Diligent is looking for a Site Reliability Engineer, Delivery Automation. You will be responsible for system availability, infrastructure, and process automation. Your focus will be to reduce toil by measuring repetitive, manual tasks, and automating them where possible. Strong communication skills will be required as you will be working with multiple development teams to implement more efficient and reliable procedures. The ideal candidate will someone that is always looking to eliminate manual Customer Service requests.

 You Are

  • A team player with excellent communication and collaboration skills.
  • Always ready to learn and experiment on leading/innovative technologies.
  • Not afraid of change and passionate about process improvement.
  • Someone who cares about reliability, availability, security, and wants to develop autonomous solutions.

Key Responsibilities

  • Design, code, test, and deliver software and procedures to eliminate toil.
  • Define automated playbook that integrates with ServiceNow and our incident management systems.
  • Producing documents that outline the incident resolution process and the runbook requirements for the incident resolution workflow.
  • Leading incident response efforts.
  • Deploying new infrastructure with automation.
  • Defining and measuring SLIs, SLO and SLA.
  • Improving application performance and availability via log and metric analysis and anomaly detection.

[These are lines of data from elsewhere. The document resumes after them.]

| Formula | Symmetry | System | Method | Volume per atom [Å³ per atom] | experiment |
|---|---|---|---|---|---|
| wurtzite ZnO | P63mc | +0.75% uniaxial strain along [0001] | MACE-MPA-0 (machine-learned potential) | 12 | unstrained ZnO (P63mc): volume = 11.80 Å³/atom (diffraction) |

Simulation summary

underdense amorphous InGaZnO4 of density 5.53 g/cm³, O atom (bonded to 3 In and 1 Ga; 2.74 Å from the defect) at an O vacancy (charge 0; the missing O was bonded to 2 In, 1 Ga and 1 Zn; nearest metals Zn at 1.5 Å, Ga at 1.6 Å, In at 2.3 Å, In at 2.6 Å and Zn at 3.8 Å) by HSE06 on r2SCAN geometries (remark: such values missed their lab check; a learned potential made the glass) → ¹⁷O quadrupolar coupling constant C_Q -2.82 MHz
adlayer of dmpd on Ru(10-15), 1.35 nm² cell, dmpd: 2,4-dimethylpentadienyl by optB88-vdW//rev-vdW-DF2 (remark: not checked against measurements) → ΔE_f per adsorbate at 0.7 nm^-2 vs. CH4(g) and H2(g), mean 3.18 eV, ΔE_f per adsorbate at 1.5 nm^-2 vs. CH4(g) and H2(g), mean 3.38 eV, ΔE_f per adsorbate at 2.2 nm^-2 vs. CH4(g) and H2(g), mean 4.29 eV, ΔE_f per adsorbate at 3.0 nm^-2 vs. CH4(g) and H2(g), mean 4.82 eV
3C-SiC, Mo at the Si position, q = +2, without phonon-carrier scattering by HSE06 (partly with r2SCAN force constants) + T-matrix and Boltzmann transport (remark: the same calculation in r2SCAN missed its lab check on dopants that give free carriers; the defect's scattering is probably a little low; may not be converged in the phonon mesh; from a small supercell, whose images affect the defect strongly) → defect density threshold for 10% suppression of κ_ph at T = 300 K 2.1e+18 per cm³, defect density threshold for 50% suppression of κ_ph at T = 300 K 4.6e+19 per cm³
gas-phase reaction Al(CH3CH(CH3)O)(CH3)2 + cyclo[OSiH2OSiH2OSiH2] → Al(OSiH2OSiH2OSiH2OCH(CH3)2)(CH3)2, second reactant: a molecular model of a siloxane ring of three Si; surface modeled: silica by PW6B95-D3(BJ)//ωB97X-D3(BJ) (remark: not checked against measurements; the new group bends back onto the metal, which a surface may not allow; the bond is only partly broken in the product) → reaction enthalpy ΔH_r (298 K) -126.4 kJ mol⁻¹
beta-Si3N4 (0001) with 6.0 OH and 6.0 NH groups per nm², Mo(CO)6 adsorbed, surface cell area 1.50 nm², p = 10 Pa by transition-state theory on HSE06-D3(BJ)//r2SCAN+rVV10 (remark: not checked against measurements; the slab has a lower form) → log10 of the equilibrium site occupancy (fraction of sites) by the intact molecule at 250 °C, neglecting reactions -7.6
Sb + Ir system (two neutral atoms in free space), lowest state identified, atoms colliding head-on, vs. initial relative kinetic energy by scalar-relativistic ωB97M-V (remark: not checked against measurements; lacks spin-orbit coupling, which matters here) → classical turning point at 1 eV 1.913 Å, classical turning point at 3 eV 1.848 Å, classical turning point at 10 eV 1.706 Å, classical turning point at 30 eV 1.517 Å, classical turning point at 100 eV 1.260 Å, classical turning point at 300 eV 1.009 Å
amorphous In-Ga-Zn oxide (In:Ga:Zn = 2:2:1), In atom (neighbours O at 2.07, 2.08, 2.09, 2.20 and 2.23 Å; nearest metal Ga at 2.95 Å; 3.64 Å from the defect) at interstitial H (charge +1; as a hydroxyl; nearest metals In at 2.4 Å, In at 2.6 Å, Ga at 2.7 Å, In at 3.1 Å and In at 3.3 Å) by DFT (r2SCAN) (remark: such values missed their lab check, which had only other elements; a learned potential made the glass; includes a lasting rearrangement of the glass) → indium-115 quadrupolar coupling C_Q 188 MHz, EFG tensor asymmetry 0.74
gas-phase dissociation PH(NMe2)⁺ → PH + NMe2⁺ by ωB97M-V//ωB97X-D3(BJ) (remark: not checked against measurements; a ground state's spin is unsure; the ion is taken intact, though it has a lower isomer) → ΔE_diss(0 K) 5.18 eV
Ta/N co-substituted tetragonal HfO2 of space group P42/nmc, with Ta on 6.25% of cation sites and N on 3.12% of anion sites, fully relaxed Hf30Ta2O62N2 supercell, one special quasi-random structure by r2SCAN+rVV10 (remark: not checked against measurements; the tetragonal cell is distorted, and is tetragonal only on average) → shortest edge length of the pseudo-cubic unit cell 5.048 Å, intermediate pseudocubic lattice parameter 5.069 Å, largest pseudocubic lattice parameter 5.205 Å
decomposition of surface-bound NH3 to surface-bound NH2 and hydrogen adatom on W(110) by r2SCAN+rVV10//rev-vdW-DF2 (remark: not checked against measurements) → reaction energy with each species adsorbed separately -1.01 eV
non-crystalline In-Ga oxide of metal composition In:Ga = 2:1, O atom (bonded to 2 In and 1 Ga; 2.92 Å from the defect) at interstitial H (charge -1; as a hydroxyl; nearest metals In at 2.4 Å, In at 2.5 Å, In at 2.6 Å, Ga at 2.8 Å and In at 3.1 Å) by LAK on r2SCAN geometries (remark: such values missed their lab check; a learned potential made the glass; the structure isn't a minimum in HSE06; it may ionize in a larger cell; metals trap two of the electrons, and in HSE06 such forms are almost never as stable as charge +1) → ¹⁷O quadrupolar coupling constant C_Q 3.46 MHz
H2 adsorbed on H-terminated Si(111), with one H on each top Si atom, molecular adsorption, coverage 0.87 nm⁻² by r2SCAN+rVV10 → deformation energy of the surface 0.00 eV, E(adsorbate in adsorbed geometry) − E(relaxed free adsorbate) 0.00 eV, interaction energy (E_int) of the distorted fragments, adsorbate and surface -0.02 eV, ΔE_c,nl on adsorption (nonlocal dispersion term) -0.02 eV, change in zero-point energy upon adsorption 0.02 eV, maximum harmonic frequency of the adsorbate 4417 1/cm
aqueous [Y(NH3)(OH)(H2O)6]²⁺ ion, snub disphenoid, spin singlet by ωB97M-V/SMD//B3LYP-D4 with no outer waters → WBI of the Y–N bond to ammonia 0.32, bond order between yttrium and coordinated OH⁻ from Wiberg analysis 0.69, lowest Y–O(H2O) WBI 0.26, maximum Y–OH₂ Wiberg bond index 0.30
amorphous SiO2 with 4.1 OH per nm², etch step (*O)Si(OH)3 + H2O(g) → *OH + Si(OH)4(g) (H2O breaking the last Si-O back bond, with a neighbouring group of the surface as the proton's relay; once the site has reacted with 2 H2O), at the Si that starts bonded to O at 1.61, O at 1.61, O at 1.63 and O at 1.65 Å, whose 1.63 Å bond breaks, 1.45 nm² cell by HSE06-D3(BJ)//r2SCAN+rVV10 (remark: not checked against measurements; one patch of a glass that a learned potential made; one site of one small amorphous model; the surface is metastable, as it has a lower form) → adsorption energy E_ads before reaction (negative = exothermic) -0.69 eV, overall reaction energy (isolated reactants to isolated products) 0.87 eV, net energy change from separated reactants to separated products at the best site located 0.73 eV, ΔE_rxn from isolated reactants to adsorbed products (before desorption) -0.23 eV, desorption energy of the gas-phase product 1.10 eV
gas-phase proton-transfer reaction MoO2I2 + HCl → MoO2ClI + HI by PBE0-D3(BJ)//ωB97X-D3(BJ) (remark: the same calculation in ωB97M-V missed its lab check on activation energies) → activation enthalpy ΔH‡ at 298 K for the singlet pathway from isolated reactants 47.9 kJ mol⁻¹
B2 AlRu, Cd at the Ru position by DFT (r2SCAN) (remark: not checked against measurements) → Ω_rel 6.4 Å3, formation energy sensitivity to equibiaxial tensile strain in the (001) plane, ∂E_form/∂ε -94 meV/%, formation energy change per unit tensile strain under [100] uniaxial stress -32 meV/%
a free-standing (011) film of 8 cation layers cut from polar orthorhombic (Pca21) HfO2, polar axis c, at +1.5% biaxial strain, bare by r2SCAN+rVV10 (remark: not checked against measurements; it may have no barrier to the lower form; only metastable) → polar displacement in the middle of the film as a fraction of the bulk value, along the bulk displacement direction 50 %, magnitude of the in-plane relative cation–anion displacement in the middle of the slab 0.145 Å, mid-slab polar offset of cations from anions in the direction of the positive surface 0.048 Å
H-covered diamond(111), neutral Sn atom on C's site, 0.88 nm² supercell by HSE06-D3(BJ)//r2SCAN+rVV10 (remark: includes a rearrangement of the surface; its k-points omit Γ, so the gap may be too wide) → calculated gap of the thin slab with its surface states (with Sn in the third atomic layer) 2.93 eV, highest occupied level of the slab (with Sn in the third atomic layer, relative to vacuum) -3.61 eV, lowest unoccupied level of the slab (with Sn in the third atomic layer, relative to vacuum) -0.69 eV, calculated gap of the thin slab with its surface states (with Sn in the fourth atomic layer) 2.94 eV, highest occupied level of the slab (with Sn in the fourth atomic layer, relative to vacuum) -3.68 eV, lowest unoccupied level of the slab (with Sn in the fourth atomic layer, relative to vacuum) -0.74 eV
Pt(111) with 0.9 Cl per nm² on its terrace, etch step *PtCl3 + *Cl → PtCl4(g) (the Pt is an adatom, and takes Cl from the terrace), 1.07 nm² cell by r2SCAN+rVV10 (remark: its electronic state is in doubt) → zero-point correction to the activation barrier -0.01 eV
gaseous Ni(CO)3(N2), name: tricarbonyl(dinitrogen)nickel by PBE0-D3(BJ)//ωB97X-D3(BJ) (remark: not checked against measurements; the double hybrid and the other functionals disagree) → vertical IE 8.20 eV, adiabatic ionization energy (AIE) 7.73 eV
Pt(001)/P4mm-BaTiO3(001)/Pt(001) junction in short circuit, 21 cation planes thick, ending in TiO2, fcc Pt strained to fit the film, abrupt single-domain model, planes counted from the interface that the polarization points away from by r2SCAN+rVV10 (remark: not checked against measurements) → g(E_F) for cation layer 7 0.00022 per eV per cation, g(E_F) for cation layer 8 6.7e-06 per eV per cation, g(E_F) for cation layer 9 0.00073 per eV per cation, g(E_F) for cation layer 10 3.1e-05 per eV per cation, g(E_F) for cation layer 11 0.0039 per eV per cation, g(E_F) for cation layer 12 0.00013 per eV per cation
CHC adsorbed on Ir(111) already carrying 3.9 O adatoms per square nanometre, surface cell area 1.03 nm² by optB88-vdW//rev-vdW-DF2 (remark: the same calculation in rev-vdW-DF2 missed its lab check on clean surfaces) → formation energy w.r.t. CH4(g) + H2(g) 3.00 eV, adsorption energy difference from the bare surface (positive if weaker) 0.37 eV
PdMgCa in #62, after r2SCAN structural relaxation, unit cell with b < a < c by r2SCAN + Boltzmann transport with a constant mean free path (remark: this method missed its lab check; the bands' parts of the mean Hall coefficient nearly cancel, so unequal scattering could change even its sign) → n_H(295 K) from the magnitude of the mean Hall coefficient 7.00 ×10²² cm⁻³, Hall mobility per nanometre of carrier mean free path (T = 295 K) 0.545 cm² V⁻¹ s⁻¹
rutile TiO2 with 2 Er for Ti and 1 O vacancy in 8 formula units, lowest arrangement found, stress-free, space group Imm2, the ideal rutile cell's axes a ≤ b, single domain at 0 K and fixed strain by r2SCAN+rVV10 with PBEsol's Born charges and ε∞ (remark: this method missed its lab check; undoped rutile TiO2 comes out much too soft) → lowest principal value of the static dielectric constant κ 14.1, intermediate principal static relative permittivity 41.6, largest eigenvalue of the static dielectric tensor 46.3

Required Experience/Skills:

  • Software Engineering, SRE, or DevOps experience.
  • Knowledge of configuration management, release automation, and orchestration technologies such as Ansible, Terraform, Octopus, Jenkins, Puppet.
  • Good working experience for a wide range of technologies, frameworks, and platforms such as AWS/Azure Cloud, Windows, Linux, and Kubernetes,
  • HashiCorp Vault and database management  are a plus.
  • Hands-on experience with Python, PowerShell, .Net or Go.
  • Working knowledge (or willingness to learn) of automating infrastructure components (e.g. routers, load balancers, cloud products, container systems, compute, storage, and networks)
  • Participate in architectural sessions and provide solutions to complex problems
  • Strong problem solving, analytic, and time management skills.